▶ Description of the task
Filter the listing for lines containing "atom".

▶ Data records
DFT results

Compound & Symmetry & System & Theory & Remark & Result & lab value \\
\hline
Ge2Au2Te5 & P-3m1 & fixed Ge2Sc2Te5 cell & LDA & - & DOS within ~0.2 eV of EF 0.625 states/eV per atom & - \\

* * *

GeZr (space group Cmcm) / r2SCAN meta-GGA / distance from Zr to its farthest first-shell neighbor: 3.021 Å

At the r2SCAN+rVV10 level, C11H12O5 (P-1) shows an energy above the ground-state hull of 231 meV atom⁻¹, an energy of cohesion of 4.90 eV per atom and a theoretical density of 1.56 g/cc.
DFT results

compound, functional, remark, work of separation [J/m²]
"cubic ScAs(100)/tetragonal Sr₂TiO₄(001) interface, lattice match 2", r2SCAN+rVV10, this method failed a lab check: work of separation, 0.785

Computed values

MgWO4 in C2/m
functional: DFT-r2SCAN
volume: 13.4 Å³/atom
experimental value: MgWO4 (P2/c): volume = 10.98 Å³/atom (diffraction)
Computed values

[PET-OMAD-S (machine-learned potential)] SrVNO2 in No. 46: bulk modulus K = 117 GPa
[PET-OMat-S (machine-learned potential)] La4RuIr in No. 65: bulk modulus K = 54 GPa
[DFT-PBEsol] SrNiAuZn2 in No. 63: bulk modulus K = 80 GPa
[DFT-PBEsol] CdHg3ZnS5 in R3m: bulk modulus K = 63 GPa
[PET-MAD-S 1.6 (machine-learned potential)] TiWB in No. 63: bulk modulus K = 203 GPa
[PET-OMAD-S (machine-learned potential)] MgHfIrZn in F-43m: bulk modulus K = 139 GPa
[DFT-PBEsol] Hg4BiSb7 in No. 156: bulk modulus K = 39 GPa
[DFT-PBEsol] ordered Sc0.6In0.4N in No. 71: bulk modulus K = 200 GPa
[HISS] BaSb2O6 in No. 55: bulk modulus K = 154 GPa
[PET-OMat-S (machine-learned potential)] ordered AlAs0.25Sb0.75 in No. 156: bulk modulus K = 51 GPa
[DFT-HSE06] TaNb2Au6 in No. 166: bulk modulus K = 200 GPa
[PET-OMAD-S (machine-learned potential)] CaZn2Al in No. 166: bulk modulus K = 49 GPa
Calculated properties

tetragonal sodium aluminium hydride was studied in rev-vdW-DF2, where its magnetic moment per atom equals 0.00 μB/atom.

▶ Solved problem
Ge2Au2Te5 & P-3m1 & fixed Ge2Sc2Te5 cell & LDA & - & DOS within ~0.2 eV of EF 0.625 states/eV per atom & - \\
At the r2SCAN+rVV10 level, C11H12O5 (P-1) shows an energy above the ground-state hull of 231 meV atom⁻¹, an energy of cohesion of 4.90 eV per atom and a theoretical density of 1.56 g/cc.
volume: 13.4 Å³/atom
experimental value: MgWO4 (P2/c): volume = 10.98 Å³/atom (diffraction)
tetragonal sodium aluminium hydride was studied in rev-vdW-DF2, where its magnetic moment per atom equals 0.00 μB/atom.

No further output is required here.